A new study by the Wildlife Conservation Society and James Cook University says that coral reefs in Aceh, Indonesia are benefiting from a decidedly low-tech, traditional management system that dates back to the 17th century.
Known as “Panglima Laot” – the customary system focuses on social harmony and reducing conflict among communities over marine resources. According to the study, reefs benefitting from Panglima Laot contain as much eight time more fish and hard-coral cover due to mutually agreed upon gear restrictions especially prohibiting the use of nets.

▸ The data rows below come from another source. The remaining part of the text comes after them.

Relaxed structures: SnSi3C2Ge2

One point defect at a time was put into SnSi3C2Ge2: C vacancy (site 1 of 4); Ge-on-Si antisite (site 1 of 6). The perfect cell has 48 atoms. Its lattice was held, and the atoms relaxed.

SnSi3C2Ge2 (P3m1), relaxed in r2SCAN+D3(BJ):
{"group": "P3m1", "cell": {"a": 3.591, "c": 23.992}, "sites": [["C", "1b", "1/3", "2/3", 0.733], ["C", "1c", "2/3", "1/3", 0.0763], ["C", "1c", "2/3", "1/3", 0.3352], ["C", "1c", "2/3", "1/3", 0.8353], ["Ge", "1b", "1/3", "2/3", 0.2159], ["Ge", "1b", "1/3", "2/3", 0.4752], ["Ge", "1b", "1/3", "2/3", 0.9566], ["Ge", "1c", "2/3", "1/3", 0.6128], ["Si", "1b", "1/3", "2/3", 0.6535], ["Si", "1b", "1/3", "2/3", 0.8579], ["Si", "1c", "2/3", "1/3", 0.2563], ["Si", "1c", "2/3", "1/3", 0.5145], ["Si", "1c", "2/3", "1/3", 0.7565], ["Si", "1c", "2/3", "1/3", 0.9975], ["Sn", "1b", "1/3", "2/3", 0.1072], ["Sn", "1b", "1/3", "2/3", 0.3662]]}

A neutral C vacancy (site 1 of 4) in SnSi3C2Ge2 (P3m1), 48-atom cell, relaxed in r2SCAN:
{"group": "P31m", "cell": {"a": 6.244, "c": 24.072}, "sites": [["C", "1a", 0, 0, 0.1654], ["C", "1a", 0, 0, 0.6663], ["C", "2b", "1/3", "2/3", 0.1638], ["C", "2b", "1/3", "2/3", 0.666], ["C", "2b", "1/3", "2/3", 0.9259], ["C", "3c", 0, 0.3345, 0.2669], ["Ge", "1a", 0, 0, 0.387], ["Ge", "2b", "1/3", "2/3", 0.3876], ["Ge", "3c", 0, 0.3041, 0.0411], ["Ge", "3c", 0, 0.3327, 0.5255], ["Ge", "3c", 0, 0.3341, 0.7866], ["Si", "1a", 0, 0, 0.2438], ["Si", "1a", 0, 0, 0.4856], ["Si", "1a", 0, 0, 0.7451], ["Si", "1a", 0, 0, 0.973], ["Si", "2b", "1/3", "2/3", 0.0031], ["Si", "2b", "1/3", "2/3", 0.2426], ["Si", "2b", "1/3", "2/3", 0.4861], ["Si", "2b", "1/3", "2/3", 0.7448], ["Si", "3c", 0, 0.3275, 0.1412], ["Si", "3c", 0, 0.3342, 0.3464], ["Sn", "3c", 0, 0.3285, 0.8972], ["Sn", "3c", 0, 0.3331, 0.6351]]}

A neutral C vacancy (site 1 of 4) in SnSi3C2Ge2 (P3m1), 48-atom cell, relaxed in PBEsol:
{"group": "P31m", "cell": {"a": 6.219, "c": 24.052}, "sites": [["C", "1a", 0, 0, 0.1656], ["C", "1a", 0, 0, 0.6661], ["C", "2b", "1/3", "2/3", 0.1637], ["C", "2b", "1/3", "2/3", 0.6653], ["C", "2b", "1/3", "2/3", 0.9265], ["C", "3c", 0, 0.3355, 0.2657], ["Ge", "1a", 0, 0, 0.3863], ["Ge", "2b", "1/3", "2/3", 0.3873], ["Ge", "3c", 0, 0.2986, 0.0424], ["Ge", "3c", 0, 0.3322, 0.5257], ["Ge", "3c", 0, 0.335, 0.7875], ["Si", "1a", 0, 0, 0.2439], ["Si", "1a", 0, 0, 0.4846], ["Si", "1a", 0, 0, 0.7449], ["Si", "1a", 0, 0, 0.9721], ["Si", "2b", "1/3", "2/3", 0.0038], ["Si", "2b", "1/3", "2/3", 0.2424], ["Si", "2b", "1/3", "2/3", 0.4855], ["Si", "2b", "1/3", "2/3", 0.744], ["Si", "3c", 0, 0.3282, 0.1426], ["Si", "3c", 0, 0.3346, 0.3448], ["Sn", "3c", 0, 0.3277, 0.8981], ["Sn", "3c", 0, 0.3327, 0.6351]]}

A neutral C vacancy (site 1 of 4) in SnSi3C2Ge2 (P3m1), 48-atom cell, relaxed in r2SCAN+D3(BJ):
{"group": "P31m", "cell": {"a": 6.221, "c": 23.992}, "sites": [["C", "1a", 0, 0, 0.1653], ["C", "1a", 0, 0, 0.6663], ["C", "2b", "1/3", "2/3", 0.1636], ["C", "2b", "1/3", "2/3", 0.666], ["C", "2b", "1/3", "2/3", 0.9258], ["C", "3c", 0, 0.3345, 0.2669], ["Ge", "1a", 0, 0, 0.3873], ["Ge", "2b", "1/3", "2/3", 0.3878], ["Ge", "3c", 0, 0.3023, 0.0409], ["Ge", "3c", 0, 0.3328, 0.5257], ["Ge", "3c", 0, 0.3339, 0.7868], ["Si", "1a", 0, 0, 0.2438], ["Si", "1a", 0, 0, 0.4858], ["Si", "1a", 0, 0, 0.7452], ["Si", "1a", 0, 0, 0.9718], ["Si", "2b", "1/3", "2/3", 0.0032], ["Si", "2b", "1/3", "2/3", 0.2425], ["Si", "2b", "1/3", "2/3", 0.4862], ["Si", "2b", "1/3", "2/3", 0.7449], ["Si", "3c", 0, 0.3269, 0.1409], ["Si", "3c", 0, 0.3342, 0.3465], ["Sn", "3c", 0, 0.3287, 0.8971], ["Sn", "3c", 0, 0.3331, 0.6352]]}

A neutral Ge-on-Si antisite (site 1 of 6) in SnSi3C2Ge2 (P3m1), 48-atom cell, relaxed in r2SCAN:
{"group": "P31m", "cell": {"a": 6.244, "c": 24.072}, "sites": [["C", "1a", 0, 0, 0.1648], ["C", "1a", 0, 0, 0.6624], ["C", "1a", 0, 0, 0.9238], ["C", "2b", "1/3", "2/3", 0.1648], ["C", "2b", "1/3", "2/3", 0.6645], ["C", "2b", "1/3", "2/3", 0.9245], ["C", "3c", 0, 0.333, 0.2669], ["Ge", "1a", 0, 0, 0.387], ["Ge", "1a", 0, 0, 0.7453], ["Ge", "2b", "1/3", "2/3", 0.3865], ["Ge", "3c", 0, 0.3329, 0.0438], ["Ge", "3c", 0, 0.3343, 0.524], ["Ge", "3c", 0, 0.3419, 0.7849], ["Si", "1a", 0, 0, 0.0028], ["Si", "1a", 0, 0, 0.2435], ["Si", "1a", 0, 0, 0.4854], ["Si", "2b", "1/3", "2/3", 0.0033], ["Si", "2b", "1/3", "2/3", 0.2435], ["Si", "2b", "1/3", "2/3", 0.4847], ["Si", "2b", "1/3", "2/3", 0.7431], ["Si", "3c", 0, 0.333, 0.3462], ["Si", "3c", 0, 0.333, 0.1425], ["Sn", "3c", 0, 0.3338, 0.633], ["Sn", "3c", 0, 0.3343, 0.8936]]}

A neutral Ge-on-Si antisite (site 1 of 6) in SnSi3C2Ge2 (P3m1), 48-atom cell, relaxed in PBEsol:
{"group": "P31m", "cell": {"a": 6.219, "c": 24.052}, "sites": [["C", "1a", 0, 0, 0.1649], ["C", "1a", 0, 0, 0.6622], ["C", "1a", 0, 0, 0.924], ["C", "2b", "1/3", "2/3", 0.1649], ["C", "2b", "1/3", "2/3", 0.6643], ["C", "2b", "1/3", "2/3", 0.9247], ["C", "3c", 0, 0.333, 0.2653], ["Ge", "1a", 0, 0, 0.3863], ["Ge", "1a", 0, 0, 0.745], ["Ge", "2b", "1/3", "2/3", 0.3858], ["Ge", "3c", 0, 0.3329, 0.0455], ["Ge", "3c", 0, 0.3344, 0.5241], ["Ge", "3c", 0, 0.3424, 0.7856], ["Si", "1a", 0, 0, 0.0029], ["Si", "1a", 0, 0, 0.2436], ["Si", "1a", 0, 0, 0.4845], ["Si", "2b", "1/3", "2/3", 0.0035], ["Si", "2b", "1/3", "2/3", 0.2436], ["Si", "2b", "1/3", "2/3", 0.4838], ["Si", "2b", "1/3", "2/3", 0.7428], ["Si", "3c", 0, 0.3329, 0.3442], ["Si", "3c", 0, 0.3331, 0.1448], ["Sn", "3c", 0, 0.3337, 0.633], ["Sn", "3c", 0, 0.3343, 0.8942]]}

A neutral Ge-on-Si antisite (site 1 of 6) in SnSi3C2Ge2 (P3m1), 48-atom cell, relaxed in r2SCAN+D3(BJ):
{"group": "P31m", "cell": {"a": 6.221, "c": 23.992}, "sites": [["C", "1a", 0, 0, 0.1648], ["C", "1a", 0, 0, 0.6624], ["C", "1a", 0, 0, 0.9237], ["C", "2b", "1/3", "2/3", 0.1647], ["C", "2b", "1/3", "2/3", 0.6645], ["C", "2b", "1/3", "2/3", 0.9244], ["C", "3c", 0, 0.333, 0.2668], ["Ge", "1a", 0, 0, 0.3872], ["Ge", "1a", 0, 0, 0.7453], ["Ge", "2b", "1/3", "2/3", 0.3867], ["Ge", "3c", 0, 0.3329, 0.0438], ["Ge", "3c", 0, 0.3343, 0.5242], ["Ge", "3c", 0, 0.342, 0.785], ["Si", "1a", 0, 0, 0.0027], ["Si", "1a", 0, 0, 0.2435], ["Si", "1a", 0, 0, 0.4854], ["Si", "2b", "1/3", "2/3", 0.0032], ["Si", "2b", "1/3", "2/3", 0.2435], ["Si", "2b", "1/3", "2/3", 0.4848], ["Si", "2b", "1/3", "2/3", 0.7431], ["Si", "3c", 0, 0.333, 0.3463], ["Si", "3c", 0, 0.333, 0.1424], ["Sn", "3c", 0, 0.3338, 0.633], ["Sn", "3c", 0, 0.3343, 0.8936]]}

The study, which appears in the October issue of the journal Oryx, is by Stuart Campbell, Rizya Ardiwijaya, Shinta Pardede, Tasrif Kartawijaya, Ahmad Mukmunin, Yudi Herdiana of the Wildlife Conservation Society; and Josh Cinner, Andrew Hoey, Morgan Pratchett, and Andrew Baird of James Cook University.
The authors say Panglima Laot has a number of design principles associated with successful fisheries management institutions. These include clearly defined membership rights, rules that limit resource use, the right of resource users to make, enforce and change the rules, and graduated sanctions and mechanisms for conflict resolution. These principles are the key to the ability of the institution to reduce conflict among communities, provide sustainable access to marine resources, and limit the destruction of marine habitats.
“No-take fishing areas can be impractical in regions where people rely heavily on reef fish for food,” said the study’s lead author Dr. Stuart Campbell of the Wildlife Conservation Society. “The guiding principle of Panglima Laot was successful in minimizing habitat degradation and maintaining fish biomass despite ongoing access to the fishery. Such mechanisms to reduce conflict are the key to success of marine resource management, particularly in settings which lack resources for enforcement.”
However, the institution has not been uniformly successful. In particular, reef conditions in the adjacent island group of Pulau Aceh were poor possibly because of destructive fishing and poor coastal management. The precise causes of this breakdown of the Panglima Laot system are the focus of current research efforts in the region.
Other work by WCS and James Cook University suggests that fishers who are poorer and had lower levels of participation in resource management, had correspondingly lower levels of both trust in local institutions and involvement in community events. These groups subsequently felt less benefit from the customary PL system. In these places fishing is largely uncontrolled.
When the PL system is strong, and motivated by the aim of producing social harmony, restrictions on gear use by the Panglima Laot in Aceh have direct conservation benefits such as high coral cover and enhanced fish biomass.
Additional surveys over a wider geographical scale and over a longer period are required to reveal whether these findings also apply across larger scales and over time.